Since masking is such a new and unusual lifestyle, they’re viewed as strange even by similar subcultures. The practice is still “very much on the fringes,” says Sweeney. “They say they’re not welcomed by a lot of the LGBT community yet, and I think that’s more to do with unfamiliarity than anything else.”
Even participants in the cross-dressing scene are visibly uncomfortable around the mask because of its horror movie connotations. “Masked, to them, I’m some sort of strange weirdo,” Robert says. And he also struggles to understand his penchant for dressing up. “I wish to hell I knew,” he tells me. “I don’t know what it is, why I started doing it, why I continue doing it, or why it’s become such a compulsion.”

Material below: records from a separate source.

r²SCAN+D3(BJ)-ATM run on GaAl4P2As3 (Cm), indium incorporated on the aluminum sublattice (site 3 of 4), 1 of 12 replaced finished: substitution energy = 0.64 eV
rev-vdW-DF2 run on PdNb2TeSe5 (Cm) (remark: doubtful: it includes the strain energy of another functional's geometry) finished: energy of mixing from PdNb2Se6 and PdNb2Te6 in the C2/m structure = -1.416 meV/atom
AM05 run on Sr4PbS5 (I4/mmm), antimony incorporated on the sulfur sublattice (next to 6 Sr), 1 of 25 replaced finished: net spin moment of the cell = 1 μB, largest spin moment on one atom = 0.270 μB
HLE16 run on SrPb2F6 (Immm), (001) surface, 6.2 Å film finished: ionization energy = 7.76 eV
DFT (PBEsol) run on Rb3OI (P63/mmc), (11-20)-oriented surface, 15.4-Å-thick slab finished: ionization energy = 1.91 eV
DFT (PBEsol) run on Cd6SSe2Te3 (Pmm2), neutral tellurium-on-selenium antisite defect, 24-atom host supercell, chemical potentials taken from the elemental phases finished: defect formation energy = 0.37 eV
optB86b-vdW run on Zr4AsSe3S2 (C2/m) (remark: doubtful: it includes the strain energy of another functional's geometry) finished: energy of mixing from Zr4AsSe5 and Zr4AsS5 in the C2/m structure = -3.520 meV/atom
r²SCAN+rVV10 run on InAuNiSn (C2/m), (010)-oriented surface, 10.3-Å-thick slab finished: surface energy = 1.25 J/m2
DFT (PBEsol) run on MnSnIn4S8 (R3m), neutral vacancy on the sulfur sublattice (next to 3 In and 1 Sn), periodic cell with 28 atoms (remark: not the ground state) finished: density of states within about 0.4 eV of the Fermi level = 0.276 states/eV per atom, spin polarisation near the Fermi level = -26.48 %, net spin moment of the cell = 4.742 μB, largest spin moment on one atom = 3.577 μB
r²SCAN+D3(BJ) run on NaH3O2 (Pbca), sheet, 1 layer finished: electron affinity = 0.93 eV
r2SCAN meta-GGA run on Zr2PdZn2 (P4/mbm), neutral hydrogen interstitial, 30-atom host supercell, chemical potentials taken from the elemental phases finished: defect formation energy = -0.58 eV
OFR2 run on Hf6PdAs2 (P31m), neutral As vacancy, 27-atom cell, from the pure elements (remark: doubtful: it includes the strain energy of another functional's geometry) finished: defect formation energy = 4.75 eV
HSE06 hybrid DFT run on NiPt3Ag5 (Imm2) (remark: doubtful: it includes the strain energy of another functional's geometry) finished: energy of mixing from Ni4Ag5 and Pt4Ag5 in the I4/mmm structure = 11.24 meV/atom
HSE06 hybrid DFT run on silicon monosulfide (SiS), ultrathin sheet finished: electron affinity = 4.52 eV
vdW-DF run on Fe2MnSnN (P4/mmm), Ga substituting for Sn, 12.5% Ga (remark: doubtful) finished: density of states within about 0.4 eV of the Fermi level = 0.982 states/eV per atom, spin polarisation near the Fermi level = -18.83 %
r2SCAN meta-GGA run on Rb2ScAgF6 (R-3), manganese incorporated on the scandium sublattice, 1 of 4 replaced finished: net spin moment of the cell = 4 μB, largest spin moment on one atom = 3.474 μB
DFT-LDA run on Hf2ZrNi (P4/mmm), (110) surface, 8.9 Å film finished: work function = 4.00 eV
DSH run on Ga4Al2N5P (R3), neutral vacancy on the nitrogen sublattice (site 1 of 3), periodic cell with 24 atoms finished: computed gap between filled and empty levels = 1.457 eV, net spin moment of the cell = 1 μB, largest spin moment on one atom = 0.085 μB
PBEsol+DMFT run on VAu8 (I4/mmm), (110)-oriented surface, 12.3-Å-thick slab (remark: not the ground state) finished: largest lasting moment of a d shell in the paramagnet = 3.139 μB, largest instantaneous moment of a d shell = 3.337 μB
r²SCAN+rVV10 run on YScCu2O4 (P-3m1), (11-20)-oriented surface, 6.7-Å-thick slab finished: electron affinity = 1.75 eV
optPBE-vdW run on MgAg3In3 (R-3), (10-11)-oriented surface, 12.7-Å-thick slab (remark: doubtful: it includes the strain energy of another functional's geometry) finished: surface energy = 0.70 J/m2
HSE06 hybrid DFT run on SrCaTi2O6 (I-42m), (100)-oriented surface, 10.8-Å-thick slab finished: ionization energy = 7.23 eV
HSE06 hybrid DFT run on ZnSb2 (P21/c), (001)-oriented surface, 8.6-Å-thick slab finished: surface energy = 0.43 J/m2
DFT-LDA run on W2Mo (I4/mmm), (100)-oriented surface, 11.0-Å-thick slab (remark: doubtful: it includes the strain energy of another functional's geometry) finished: surface energy = 4.17 J/m2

He’d like to refute the stereotype of maskers as perverted or weird. “These are really just regular people trying to live their lives,” he says. But in his own life, he keeps Sherry’s identity hidden away. His own daughter has adopted a “don’t ask, don’t tell” defense since he revealed his habit last year. “I’d think she’d be interested enough to ask some questions, but she’s never asked even one question,” Robert says.

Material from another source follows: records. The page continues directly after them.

Calculated properties

crystal; symmetry; case; functional; remark; specific surface energy [J/m²]
Rh4Al13; C2/m; (31-1) surface; r2SCAN meta-GGA; perhaps lowered by a distortion; 1.39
DFT results

Q: What does HSE03 give for titanium dioxide-II (1 0 0) (No. 60) (6.9 Å thin film)?
A: The calculated band gap is 3.72 eV.
Experiment gives TiO2 (Pbcn) an optical gap of 3.18 eV (nanostructure, roughly, taken as an indirect gap, at an unstated temperature, by EELS and diffuse reflectance, on a nanocrystalline powder).

Q: What does rev-vdW-DF2 give for Ge3SnSi2N8 (No. 6)?
A: The calculated band gap is 2.02 eV.

Task: estimate the HSE06@PBE result for Ge2N2O (0 1 0) (No. 9) (5.4 Å thin film).
Answer: calculated band gap 3.91 eV

Q: What does HSE06@PBE give for SnGe2S3Se3 (No. 157)?
A: The calculated band gap is 0.83 eV.

Q: What does HSE06 give for SrCu2B2O6 (No. 140) (remark: not the ground state)?
A: The calculated band gap is 3.27 eV.

Q: What does PBE give for the (10-10) surface of NiAu (R-3m) (5.7 Å film)?
A: The calculated band gap is 0.00 eV.

Q: What does PBE give for NbAu3 (Fm-3m)?
A: The calculated band gap is 0.00 eV.

Task: estimate the HSE06@PBE result for a (110) film of SiO2 (about 12 Å thick, with Se for the outermost O).
Answer: calculated band gap 3.83 eV

Task: estimate the PBE0@PBE result for a sheet of BN (P-6m2) (3 layers).
Answer: calculated band gap 6.45 eV
Experimentally, BN (P-6m2) has an optical gap of 5.83 eV (film, 1 layer, UV-vis absorption).

Task: estimate the LDA result for MgPb2Br6 (No. 162).
Answer: calculated band gap 1.99 eV

Q: What does PBE give for IrCuAl3 (No. 156)?
A: The calculated band gap is 0.00 eV.

Q: What does PBE give for gallium antimonide (GaSb) (remark: doubtful: so small a gap may close between the k-points)?
A: The calculated band gap is 0.06 eV.
In experiments on it, the band gap is 0.8 eV (80 K, optical absorption edge).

Some families and significant others, including John’s wife and daughters, are more accepting. Joel, a 28-year-old British masker, has been dressing up—while hiding his suits from his parents—since he was 15. He’s spent some $16,400 on costumes, considering it an extension of another persona. His live-in girlfriend doesn’t seem to mind the unusual hobby, though Joel knows better than to test her acceptance out in the wider world. "I wouldn’t walk 20 steps down the road dressed as a doll," he says in the film.
But Malone and Sweeney say fears of discrimination were unfounded when they went out with the dolls and a film crew. People “weren’t scared, they were more titillated,” Malone says. Once they were interviewing a doll when a tough-looking man walked past and demanded to know “what the fuck was going on.” Malone, thinking the guy was going to throw a punch, explained the costume. The guy took a long drag on his cigarette. “That’s fucking cool,” he said.
The documentary’s most touching scene is when Robert introduces Sherry to the outside world for the first time, walking around his old stomping grounds of Newport Beach in his full doll getup. “He is beautiful,” one accented passer-by says to the camera. “I know he’s a man, no? Yes, he’s beautiful.”
Robert may still be confused about his hobby and nervous about preserving his anonymity, but he isn’t putting on the brakes anytime soon. “The goal is whenever the hell I’m getting ready to kick the bucket I say, ‘Goddamn it, I’ve done everything that I ever wanted to do and I’m ready.’”
This is an updated version of an article that first appeared on the Daily Beast on January 7, 2014.